Abstract

The Stockton Deep Water Ship Channel, a stretch of the tidal San Joaquin River, is frequently subject to low dissolved oxygen conditions and annually violates regional water quality objectives. Underlying mechanisms are examined here using the long-term water quality data, and the efficacy of possible solutions using time-series regression models. Hypoxia is most common during June-September, immediately downstream of where the river enters the Ship Channel. At the annual scale, ammonium loading from the Regional Wastewater Control Facility has the largest identifiable effect on year-to-year variability. The longer-term upward trend in ammonium loads, which have been increasing over 10% per year, also corresponds to a longer-term downward trend in dissolved oxygen during summer. At the monthly scale, river flow, loading of wastewater ammonium and river phytoplankton, Ship Channel temperature, and Ship Channel phytoplankton are all significant in determining hypoxia. Over the recent historical range (1983–2003), wastewater ammonium and river phytoplankton have played a similar role in the monthly variability of the dissolved oxygen deficit, but river discharge has the strongest effect. Model scenarios imply that control of either river phytoplankton or wastewater ammonium load alone would be insufficient to eliminate hypoxia. Both must be strongly reduced, or reduction of one must be combined with increases in net discharge to the Ship Channel. Model scenarios imply that preventing discharge down Old River with a barrier markedly reduces hypoxia in the Ship Channel. With the Old River barrier in place, unimpaired or full natural flow at Vernalis would have led to about the same frequency of hypoxia that has occurred with actual flows since the early 1980s.

· · ·

__Task description__. According to the abstract on the Stockton Deep Water Ship Channel, during which months is hypoxia most common?

__Given material__.
· · ·

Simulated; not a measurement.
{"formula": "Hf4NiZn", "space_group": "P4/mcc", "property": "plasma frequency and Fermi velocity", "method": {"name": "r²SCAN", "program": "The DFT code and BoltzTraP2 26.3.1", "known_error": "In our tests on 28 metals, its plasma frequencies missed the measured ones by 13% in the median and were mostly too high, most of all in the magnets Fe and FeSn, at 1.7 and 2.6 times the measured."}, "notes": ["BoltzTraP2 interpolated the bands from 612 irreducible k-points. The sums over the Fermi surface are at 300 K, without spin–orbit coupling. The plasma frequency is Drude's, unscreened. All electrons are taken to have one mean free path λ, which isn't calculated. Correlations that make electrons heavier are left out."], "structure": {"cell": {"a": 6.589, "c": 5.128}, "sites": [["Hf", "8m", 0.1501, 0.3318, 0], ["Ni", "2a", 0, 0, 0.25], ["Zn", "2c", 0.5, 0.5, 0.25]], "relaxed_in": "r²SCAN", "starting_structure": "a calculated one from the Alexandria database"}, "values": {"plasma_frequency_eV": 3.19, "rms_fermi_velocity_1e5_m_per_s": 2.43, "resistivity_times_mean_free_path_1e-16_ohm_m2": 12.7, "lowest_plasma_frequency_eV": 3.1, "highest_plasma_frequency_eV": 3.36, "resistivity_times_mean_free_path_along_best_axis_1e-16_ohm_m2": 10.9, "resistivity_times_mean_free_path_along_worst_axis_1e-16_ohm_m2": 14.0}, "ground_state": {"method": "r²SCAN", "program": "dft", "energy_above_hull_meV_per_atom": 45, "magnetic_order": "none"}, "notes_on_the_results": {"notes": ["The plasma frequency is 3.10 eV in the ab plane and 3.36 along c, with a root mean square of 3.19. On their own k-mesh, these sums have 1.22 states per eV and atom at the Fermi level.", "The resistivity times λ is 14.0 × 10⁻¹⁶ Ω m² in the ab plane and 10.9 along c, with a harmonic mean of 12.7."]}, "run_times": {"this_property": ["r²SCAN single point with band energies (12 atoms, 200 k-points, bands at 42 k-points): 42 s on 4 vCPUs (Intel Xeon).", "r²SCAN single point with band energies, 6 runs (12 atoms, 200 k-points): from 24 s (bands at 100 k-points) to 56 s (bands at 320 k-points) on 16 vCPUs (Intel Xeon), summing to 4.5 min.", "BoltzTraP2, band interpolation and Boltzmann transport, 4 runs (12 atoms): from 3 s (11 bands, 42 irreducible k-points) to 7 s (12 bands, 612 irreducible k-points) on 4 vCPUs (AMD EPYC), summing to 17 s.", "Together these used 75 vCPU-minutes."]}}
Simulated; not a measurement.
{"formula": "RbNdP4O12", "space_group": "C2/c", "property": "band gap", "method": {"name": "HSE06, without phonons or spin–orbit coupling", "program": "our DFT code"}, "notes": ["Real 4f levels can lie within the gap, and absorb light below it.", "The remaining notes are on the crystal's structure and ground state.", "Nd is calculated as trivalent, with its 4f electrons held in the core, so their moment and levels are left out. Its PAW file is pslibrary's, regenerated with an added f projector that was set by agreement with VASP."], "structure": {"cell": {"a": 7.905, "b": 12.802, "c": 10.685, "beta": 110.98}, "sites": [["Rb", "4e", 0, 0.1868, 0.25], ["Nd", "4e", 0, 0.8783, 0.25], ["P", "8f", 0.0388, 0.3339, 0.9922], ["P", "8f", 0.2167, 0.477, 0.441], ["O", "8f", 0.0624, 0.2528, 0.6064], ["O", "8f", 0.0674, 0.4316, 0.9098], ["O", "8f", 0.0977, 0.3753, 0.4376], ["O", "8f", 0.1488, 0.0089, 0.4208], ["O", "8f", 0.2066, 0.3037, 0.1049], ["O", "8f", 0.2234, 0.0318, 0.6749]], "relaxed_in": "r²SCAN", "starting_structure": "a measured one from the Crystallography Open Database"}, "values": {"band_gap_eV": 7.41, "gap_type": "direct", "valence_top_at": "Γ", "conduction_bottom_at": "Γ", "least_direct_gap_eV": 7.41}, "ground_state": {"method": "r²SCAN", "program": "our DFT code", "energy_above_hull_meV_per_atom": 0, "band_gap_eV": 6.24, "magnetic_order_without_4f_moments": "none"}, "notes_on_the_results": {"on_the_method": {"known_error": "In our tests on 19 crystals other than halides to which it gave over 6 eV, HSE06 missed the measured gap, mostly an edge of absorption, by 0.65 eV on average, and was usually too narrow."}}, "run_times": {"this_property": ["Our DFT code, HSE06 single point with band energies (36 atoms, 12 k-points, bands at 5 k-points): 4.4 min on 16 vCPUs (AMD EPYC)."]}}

· · ·

__Worked solution__. June-September